Every line below between the one holding "DFT results" and the one holding "A: The O 1s", inclusive, should be copied exactly, and no other line.

• [The data]
☆ ☆ ☆ ☆ ☆ ☆ ☆

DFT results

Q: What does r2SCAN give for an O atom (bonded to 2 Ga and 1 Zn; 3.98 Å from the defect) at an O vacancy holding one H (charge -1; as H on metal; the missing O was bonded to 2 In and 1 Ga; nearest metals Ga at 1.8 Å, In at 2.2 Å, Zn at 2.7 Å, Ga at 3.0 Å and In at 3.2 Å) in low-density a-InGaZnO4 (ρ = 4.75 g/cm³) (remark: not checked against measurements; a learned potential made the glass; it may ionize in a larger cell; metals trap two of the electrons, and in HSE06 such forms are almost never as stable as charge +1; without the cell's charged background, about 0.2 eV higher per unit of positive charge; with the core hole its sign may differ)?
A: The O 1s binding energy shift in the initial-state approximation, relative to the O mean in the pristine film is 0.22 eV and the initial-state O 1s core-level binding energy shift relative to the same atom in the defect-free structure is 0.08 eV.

☆ ☆ ☆ ☆ ☆ ☆ ☆

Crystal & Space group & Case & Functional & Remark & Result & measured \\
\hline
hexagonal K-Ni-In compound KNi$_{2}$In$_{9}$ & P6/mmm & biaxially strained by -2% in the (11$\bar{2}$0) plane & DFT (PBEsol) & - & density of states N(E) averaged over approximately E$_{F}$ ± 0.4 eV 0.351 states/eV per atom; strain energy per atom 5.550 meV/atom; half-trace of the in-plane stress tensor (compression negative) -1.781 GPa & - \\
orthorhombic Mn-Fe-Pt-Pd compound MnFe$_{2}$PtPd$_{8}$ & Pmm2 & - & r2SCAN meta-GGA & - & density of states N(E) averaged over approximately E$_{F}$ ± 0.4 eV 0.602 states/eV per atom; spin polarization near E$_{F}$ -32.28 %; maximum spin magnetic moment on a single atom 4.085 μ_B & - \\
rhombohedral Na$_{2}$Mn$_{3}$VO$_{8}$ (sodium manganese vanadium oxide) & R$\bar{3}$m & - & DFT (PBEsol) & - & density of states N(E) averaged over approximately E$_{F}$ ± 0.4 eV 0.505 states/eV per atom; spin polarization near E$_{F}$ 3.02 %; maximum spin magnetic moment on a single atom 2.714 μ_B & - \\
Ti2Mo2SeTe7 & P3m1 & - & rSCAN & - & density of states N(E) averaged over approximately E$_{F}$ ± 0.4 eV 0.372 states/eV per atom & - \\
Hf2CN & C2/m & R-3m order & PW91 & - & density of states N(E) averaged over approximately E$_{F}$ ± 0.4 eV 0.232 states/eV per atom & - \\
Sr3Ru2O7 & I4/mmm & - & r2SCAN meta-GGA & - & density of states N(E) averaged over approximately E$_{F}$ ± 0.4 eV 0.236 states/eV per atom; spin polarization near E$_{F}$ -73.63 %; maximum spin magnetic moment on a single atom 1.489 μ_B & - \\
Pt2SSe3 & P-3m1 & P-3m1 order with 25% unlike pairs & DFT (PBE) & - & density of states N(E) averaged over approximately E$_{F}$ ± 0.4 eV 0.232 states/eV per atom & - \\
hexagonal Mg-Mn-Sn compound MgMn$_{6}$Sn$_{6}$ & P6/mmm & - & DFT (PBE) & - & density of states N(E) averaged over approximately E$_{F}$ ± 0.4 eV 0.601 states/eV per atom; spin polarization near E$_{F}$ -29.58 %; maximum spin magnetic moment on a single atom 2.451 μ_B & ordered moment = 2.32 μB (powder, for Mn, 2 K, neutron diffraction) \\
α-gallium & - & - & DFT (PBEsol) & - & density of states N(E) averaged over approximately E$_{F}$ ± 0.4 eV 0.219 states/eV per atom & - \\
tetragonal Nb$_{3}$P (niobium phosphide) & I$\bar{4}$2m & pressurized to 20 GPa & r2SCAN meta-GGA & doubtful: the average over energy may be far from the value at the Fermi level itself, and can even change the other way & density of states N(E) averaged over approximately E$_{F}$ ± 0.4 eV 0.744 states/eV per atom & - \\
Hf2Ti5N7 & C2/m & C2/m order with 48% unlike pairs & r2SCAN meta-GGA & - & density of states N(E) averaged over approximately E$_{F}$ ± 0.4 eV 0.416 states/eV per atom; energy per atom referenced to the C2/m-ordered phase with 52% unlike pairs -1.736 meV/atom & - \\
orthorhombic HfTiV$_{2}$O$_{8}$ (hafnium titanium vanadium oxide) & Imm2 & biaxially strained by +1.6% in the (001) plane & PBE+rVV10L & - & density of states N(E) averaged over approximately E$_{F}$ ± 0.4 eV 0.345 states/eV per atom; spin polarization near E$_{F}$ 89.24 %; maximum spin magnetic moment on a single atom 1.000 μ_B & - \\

☆ ☆ ☆ ☆ ☆ ☆ ☆

• [Answer box]
DFT results

Q: What does r2SCAN give for an O atom (bonded to 2 Ga and 1 Zn; 3.98 Å from the defect) at an O vacancy holding one H (charge -1; as H on metal; the missing O was bonded to 2 In and 1 Ga; nearest metals Ga at 1.8 Å, In at 2.2 Å, Zn at 2.7 Å, Ga at 3.0 Å and In at 3.2 Å) in low-density a-InGaZnO4 (ρ = 4.75 g/cm³) (remark: not checked against measurements; a learned potential made the glass; it may ionize in a larger cell; metals trap two of the electrons, and in HSE06 such forms are almost never as stable as charge +1; without the cell's charged background, about 0.2 eV higher per unit of positive charge; with the core hole its sign may differ)?
A: The O 1s binding energy shift in the initial-state approximation, relative to the O mean in the pristine film is 0.22 eV and the initial-state O 1s core-level binding energy shift relative to the same atom in the defect-free structure is 0.08 eV.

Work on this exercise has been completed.